With that being said I don't know the level of effort required to implement this for the project... There's also the consideration of having the ability to revert to the previously deployed version if needed.
Also, food for thought, what if the project leveraged pre-releases to allow for those bug fixes/features to get out quickly? Basically you could have pre-release 4.9.2-0.x.x (following semver) and just bump that and keep your current release schedule?
Thoughts?
I'll second Andrew's plug for Semantic Versioning but I personally don't find stepping through each release prohibitive as I love my archivists and our archive.
I think I can safely speak for Odum in saying that we wait for Harvard to upgrade, and for Thu-Mai and Mandy to have used any new version heavily there, before we consider upgrading. We love "known-good" releases (such as 4.7.1 and 4.8.6, or if you've ever administered a NetApp, 7.0.4, wistfully referred to by their field engineers).
So I think I too am lobbying for fewer production releases with heavier pre-release testing.
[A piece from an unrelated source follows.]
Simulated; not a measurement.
{"formula": "Hg4TeSe2S", "space_group": "I-42m", "property": "Seebeck coefficient against doping and temperature", "of": {"carriers": "holes"}, "method": {"name": "Boltzmann equation at a constant relaxation time, on r²SCAN's bands with spin–orbit coupling and without rVV10", "program": "The DFT code and BoltzTraP2 26.3.1", "known_error": "In our tests on six undoped semimetals at 300 K, it had the wrong sign in four, and missed the measured coefficients by 9 to 177 μV/K. In later tests with the DFT code on ScAs and WSi₂, whose bands overlap by over 1 eV, it had the right signs, and missed their small coefficients by up to 7 μV/K. In our tests on 18 doped crystals with gaps under 1 eV in r²SCAN, it missed 76 measured coefficients by 24 μV/K in the median, and nine in ten by under 100."}, "notes": ["BoltzTraP2 interpolated the bands from 163 k-points that symmetry leaves distinct, and misses further points near the edges by about 1 meV.", "The undoped values hang on the gap, and the coefficient above all on the assumption that electrons and holes have the same relaxation time.", "Each mass is that of one parabolic band with as many holes and the same conductivity or Seebeck coefficient. Those are of the holes alone, and count the undoped crystal's own among them.", "The values without an axis are for grains of all orientations side by side.", "While one sign of carrier conducts, the coefficient depends on how the relaxation time changes with energy, and not on its length. The second set of values has scattering in proportion to the density of states, which in doped crystals missed measurements by more, nearly always falling short, and sometimes had the wrong sign.", "Doping only moves the Fermi level in the static crystal's bands, which is crude at 10²¹ per cm³. Phonon drag and polarons are left out, and whether the crystal can be so doped or so heated isn't calculated."], "caution": "Some of these results are doubtful; see the notes after them.", "values": {"net_doping_per_cm3": [1e+18, 1e+19, 1e+20, 1e+21], "seebeck_coefficient_microvolt_per_K": {"300 K": [-48, 99, 117, 47], "600 K": [-49, 3, 174, 87], "900 K": [-42, -16, 166, 120]}, "seebeck_coefficient_with_scattering_by_density_of_states_microvolt_per_K": {"300 K": [-117, -152, 36, 20], "600 K": [-89, -107, -104, 33], "900 K": [-76, -85, -124, 29]}, "seebeck_coefficient_by_axis_microvolt_per_K": {"a": {"300 K": [-45, 108, 117, 46], "600 K": [-48, 6, 176, 86], "900 K": [-42, -16, 168, 118]}, "c": {"300 K": [-54, 84, 116, 48], "600 K": [-50, -1, 171, 88], "900 K": [-42, -17, 162, 122]}}, "conductivity_over_relaxation_time_1e18_per_ohm_m_s": {"300 K": [0.72, 0.71, 3.9, 34], "600 K": [2.1, 1.9, 4.0, 34], "900 K": [3.8, 3.6, 4.7, 33]}, "conductivity_over_relaxation_time_by_axis_1e18_per_ohm_m_s": {"a": {"300 K": [0.67, 0.68, 3.8, 34], "600 K": [2.0, 1.8, 3.9, 33], "900 K": [3.7, 3.5, 4.6, 32]}, "c": {"300 K": [0.82, 0.77, 4.0, 34], "600 K": [2.2, 2.0, 4.1, 34], "900 K": [4.0, 3.7, 4.8, 34]}}, "undoped_seebeck_coefficient_microvolt_per_K": {"300 K": -63, "600 K": -54, "900 K": -45}, "undoped_seebeck_coefficient_with_scattering_by_density_of_states_microvolt_per_K": {"300 K": -110, "600 K": -87, "900 K": -75}, "undoped_seebeck_coefficient_by_axis_microvolt_per_K": {"a": {"300 K": -62, "600 K": -53, "900 K": -45}, "c": {"300 K": -66, "600 K": -54, "900 K": -44}}, "undoped_conductivity_over_relaxation_time_1e18_per_ohm_m_s": {"300 K": 0.77, "600 K": 2.1, "900 K": 3.8}, "undoped_conductivity_over_relaxation_time_by_axis_1e18_per_ohm_m_s": {"a": {"300 K": 0.71, "600 K": 2.0, "900 K": 3.7}, "c": {"300 K": 0.88, "600 K": 2.3, "900 K": 4.0}}, "undoped_carriers_of_each_sign_per_cm3": {"300 K": 2.9e+18, "600 K": 9e+18, "900 K": 1.9e+19}, "fermi_level_below_the_valence_band_top_eV": {"300 K": [-0.04, -0.01, 0.08, 0.31], "600 K": [-0.09, -0.07, 0.05, 0.3], "900 K": [-0.15, -0.12, 0.0, 0.28]}, "conductivity_mass_in_electron_masses": {"300 K": [0.66, 0.67, 0.73, 0.83], "600 K": [0.73, 0.74, 0.76, 0.84], "900 K": [0.78, 0.78, 0.79, 0.86]}, "seebeck_mass_in_electron_masses": {"300 K": [0.86, 0.88, 0.96, 1.6], "600 K": [1.0, 1.0, 1.1, 1.5], "900 K": [1.2, 1.2, 1.2, 1.5]}, "highest_power_factor_over_relaxation_time_1e10_W_per_m_K2_s": {"300 K": 7.5, "600 K": 25, "900 K": 47}, "doping_at_that_power_factor_per_cm3": {"300 K": 1e+21, "600 K": 1e+21, "900 K": 1e+21}, "seebeck_coefficient_at_that_power_factor_microvolt_per_K": {"300 K": 47, "600 K": 87, "900 K": 120}, "with_a_coefficient_of_at_least_100_microvolt_per_K": {"highest_power_factor_over_relaxation_time_1e10_W_per_m_K2_s": {"300 K": 5.4, "600 K": 24}, "doping_at_that_power_factor_per_cm3": {"300 K": 1e+20, "600 K": 7e+20}, "seebeck_coefficient_at_that_power_factor_microvolt_per_K": {"300 K": 102, "600 K": 101}}, "gap_of_these_bands_eV": 0.01}, "structure": {"cell": {"a": 6.181, "c": 12.323}, "sites": [["Hg", "8i", 0.2331, 0.2331, 0.374], ["Te", "2a", 0, 0, 0], ["Se", "4d", 0, 0.5, 0.25], ["S", "2b", 0, 0, 0.5]], "relaxed_in": "r²SCAN+rVV10", "starting_structure": "a calculated one from the Alexandria database"}, "ground_state": {"method": "r²SCAN+rVV10", "program": "dft", "energy_above_hull_meV_per_atom": 30, "magnetic_order": "none"}, "notes_on_the_results": {"notes": ["The undoped crystal's own electrons and holes change the coefficient by 10 μV/K or more up to 10¹⁹ per cm³ at 300 K, up to 10²⁰ at 600 K and up to 10²⁰ at 900 K, and the second set's often at heavier doping and lower temperature too. Those values, of which some even have their sign reversed, hang on the gap, and on giving electrons and holes the same relaxation time. r²SCAN usually makes a gap too narrow. HSE06 gives these bands a gap of 0.03 eV.", "The bands have a gap of 0.01 eV, against a gap or overlap of under 0.05 eV without spin–orbit coupling. A narrow gap or an overlap can change much with the method, and these results with it.", "Within 0.3 eV of their top, the valence bands have maxima at a point near k = (0.03, 0.03, 0) (one valley, with one spin), at Γ (one valley, with one spin, 0.02 eV lower) and at a point near k = (0.06, 0.06, 0) (one valley, 0.25 eV lower). Here k is in the reciprocal axes of the conventional cell. Valleys with a barrier of under 15 meV between them count as one. Where the coupling parts the spins, a valley that is named for a point may lie beside it.", "If the real crystal has a gap, even HSE06 may leave it too narrow or closed, since the structure was relaxed without one, which can move the bonds that set it.", "The highest power factor is sought among the dopings of 10¹⁷ to 10²¹ per cm³ that give the coefficient the carriers' own sign, and leave the Fermi level within 0.5 eV of the gap. At 300, 600 and 900 K it is still rising at one of those limits. At 300 and 600 K its coefficient is under 100 μV/K in size, so the carriers' own conduction of heat would leave a poor thermoelectric.", "The remaining notes are on the crystal's structure and ground state.", "The ground state's bands, in r²SCAN+rVV10, touch or overlap only slightly, and that functional can close a real gap."]}, "run_times": {"this_property": ["r²SCAN single point, 2 runs (8 atoms): 9 s (36 k-points) and 27 s (392 k-points) on 4 vCPUs (AMD EPYC).", "r²SCAN single point with band energies, 3 runs (8 atoms, 200 k-points): from 18 s (bands at 11 k-points) to 41 s (bands at 100 k-points) on 4 vCPUs (AMD EPYC), summing to 80 s.", "r²SCAN single point with band energies (8 atoms, 200 k-points, bands at 301 k-points): 24 s on 16 vCPUs (AMD EPYC).", "r²SCAN+SOC single point with band energies, 4 runs (8 atoms, 245 k-points): from 27 s (bands at 16 k-points) to 46 s (bands at 66 k-points) on 16 vCPUs, summing to 2.7 min.", "BoltzTraP2, band interpolation and Boltzmann transport (8 atoms, 10 bands, 163 irreducible k-points): 9 s on 4 vCPUs (AMD EPYC).", "BoltzTraP2, band interpolation and search for valleys (8 atoms, 10 bands, 163 irreducible k-points): 9 s on 4 vCPUs (AMD EPYC).", "Together these used 59 vCPU-minutes."]}}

I think it makes sense to support skipping incremental versions during upgrade (potentially only minor versions). If possible, one other factor that could encourage more frequent upgrading would be to support a "mayday" fall-back to a previous "known-good" version (without requiring a database/index restore). There are a number of articles discussing blue/green deployments that might be at least partly applicable here.
We met at tech hours today and decided as a first step (and the scope of this issue) that we will extract the db scripts that get created when you deploy, then write a new script that takes in two parameters, startVersion and endVersion, and it will generate a script that will do all the db changes required, including:
We may optionally include the following in the script, if straightforward:
This seems a good first step, as most of the challenges of upgrading across version stem from db related changes. After we have this, we can open other issues for other needed solutions.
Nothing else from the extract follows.